Prior to installing the cam I thoroughly cleaned it with mineral spirits, blew it dry with compressed air, gave each cam lobe a liberal coating of engine assembly grease and then coated each bearing journal with clean motor oil.
As you can see I bolted on the camshaft timing gear onto the cam to make handling it a bit easier. Installing the cam would have been simpler with a few extra hands, but it’s possible to do it with one person provided you work very carefully. The trick is to move slowly and deliberately. You don’t want to accidentally knick or damage any cam lobes or bearings.
Here’s the new timing set ready for installation. I opted for a double roller timing set from Comp Cams.
The lower timing gear is press-fit onto the crankshaft snout and can be a pain to install. Since I didn’t have the special installation tool on hand I put the gear into a 350 degree oven for about fifteen minutes or so. When it was good and hot I took it from the oven and immediately installed it on the crankshaft snout. The heat expanded the gear enough so that it just slid into place, a little bit of oil on the snout helped the process as well.
Because I’m going to a retro-roller cam setup I needed to install a cam button to prevent the cam from “walking” forward. Hydraulic flat tappet cams are profiled to prevent significant forward movement of the cam but this isn’t the case with retro-roller setups. The cam button is placed in the center of the cam timing gear and presses against the timing cover to limit forward camshaft movement.
Here the cam button has been installed in the timing gear. The gear itself bottoms against the block to prevent backward movement, the cam pressing on the timing cover prevents forward movement.
Because the timing cover is used to resist cam movement I wanted to use something more rigid than one of the flimsy stock timing covers. In the end I decided on a polished cast aluminum cover. It cost a bit more than a stock one but it’ll work much better. Of course the cast aluminum cover is thicker than a standard cover so I’ll need to machine down the cam button to achieve the proper camshaft endplay.
As I pointed out a few updates ago I had left the cam plug out for the time being. I had done so to allow access to the back of the camshaft to be able to check camshaft endplay. Even though I’ve installed a cam button the goal is not to achieve zero movement. Instead Comp Cams recommends between 0.005″ and 0.008″ of camshaft endplay. To measured endplay I used a dial indicator and set it up as shown below. With the dial indicator in place I gently pried between the block and the side of a cam lobe to move the cam forward and backward. It takes very little pressure to move the cam back and forth – if it doesn’t move you’re probably at zero endplay. It took quite a while to get the cam button machined to provide the proper endplay (removing just a little material at a time), but eventually I ended up at 0.006″. I didn’t want to go down to the minimum tolerance since I realize the timing cover gasket will likely compress over time and will reduce endplay by a bit more.
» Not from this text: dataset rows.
Estimates, from a fitted model

For each compound: ML-estimated bandgap [eV]; ML-estimated characteristic Debye temperature [kelvins]; ML-estimated atomic volume [Å³]
Al0.45Cd0.8Sb0.2Te0.55 is 1.49, 177, 29.0
Ba1 Cs4 Se9 Sn3 is 2.09, 131, 35.8
Ge0.96Sn0.04S is 1.55, 266, 21.1
LaTbV2O8 is 3.39, 384, 14.14
P1 Rb1 S3 Sr1 is 3.45, 215, 27.6
Cr0.41Fe0.59O3Y is 1.83, 535, 11.25
SnS1.9N0.1 is 1.90, 238, 22.5
As1 Cs3 Se3 is 2.38, 120, 39.4
Ca3Mo0.98W0.02N4 is 2.63, 424, 16.10
CsAgTe is 1.53, 142, 36.7
Cl1 O4 Sb2 Yb1 is 2.31, 293, 15.96
Ge1 Se4 Ti1 (Pbcn, #60) is 0.67, 231, 22.7
Gd2 Hf2 O5 Se2 is 2.61, 335, 16.76
Ba3 Bi2 O9 Se1 is 2.58, 270, 16.68
Ba0.95Sr0.05CuO5H6 is 3.05, 346, 9.80
Li1 Pb1 Sb3 Se6 is 0.86, 183, 26.3
Ga1.9Al0.1O3 is 5.06, 565, 10.43
Zn0.96Cl2O0.04 (R-3m, #166) is 6.05, 194, 24.4
NaGe0.05Sn0.95Sb is 0.45, 189, 31.2
Cd3 Cu8 Ge3 S14 is 1.84, 297, 19.59
Nb1.2Ta1.8F8 is 1.28, 276, 14.34
Fe0.2Ca0.8Si3SeO3 is 1.83, 384, 17.92
Cd1 O11 P4 (P2_1/c, #14) is 6.28, 403, 13.15
Ca2 Se4 Ti1 is 0.96, 239, 26.2
Tl0.8Ga0.43Sn0.57Se2 is 1.41, 148, 28.6
Al0.89Ga0.11P0.56Sb0.44 is 1.63, 371, 23.9
Eu1 Rb1 S4 Sb1 is 1.42, 182, 27.5
Cu3 Lu2 O6 (P-1, #2) is 1.87, 366, 11.81
Bi0.69ISb0.31Se is 1.36, 131, 31.9
InP0.99As0.01 is 1.36, 302, 25.3
Na0.96In1.3Sn0.7O4 (Pnma, #62) is 3.52, 442, 12.18
Mg0.9Li0.1Ti2O5 is 3.46, 654, 11.57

A fitted model's guesses for real and hypothetical materials

[ML-r2SCAN meta-GGA] BiMg2Pd5 (Pbam, no. 55): plasma frequency ωp = 3.6 eV
[ML-r2SCAN meta-GGA] Cr2MnPt7Rh10 (Fmmm, no. 69): plasma frequency ωp = 4.6 eV
[ML-r2SCAN meta-GGA] PdPt2Rh9 (Amm2, no. 38): plasma frequency ωp = 6.6 eV
[ML-r2SCAN meta-GGA] La3NiPt (P-1, no. 2): plasma frequency ωp = 2.4 eV
[ML-r2SCAN meta-GGA] B4Hf3Ta3 (P6_3/mmc, no. 194): plasma frequency ωp = 3.6 eV
[ML-r²SCAN+rVV10] Pd3Se2Te4 (P3m1, no. 156): plasma frequency ωp = 4.0 eV
[ML-r2SCAN meta-GGA] Ti8RuGe2 (Immm): plasma frequency ωp = 1.9 eV
[ML-r2SCAN meta-GGA] Ca2Au4InGa3 (P-4m2): plasma frequency ωp = 5.5 eV
[ML-r2SCAN meta-GGA] Ga5Mn6Sc (Cmmm, no. 65): plasma frequency ωp = 3.1 eV
[ML-r2SCAN meta-GGA] Ca5Rh2 (C2/c, no. 15): plasma frequency ωp = 2.5 eV
[ML-r²SCAN+U] AgMnO3 (Cmmm, no. 65): plasma frequency ωp = 1.9 eV
[ML-r2SCAN meta-GGA] La2Rh4SbGe3 (P-4m2): plasma frequency ωp = 3.6 eV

Once the end play was set I removed the timing cover one last time, cleaned the gasket surfaces with lacquer thinner, applied a small amount of black RTV sealer to the timing cover flange and block, put the gasket back in place and bolted the timing cover down. Before removing the dial indicator I double checked endplay one last time to verify everything was as it should be. With the cam in place I then installed the cam plug in the back of the block using a little Permatex No. 2 sealer to prevent any oil leaks.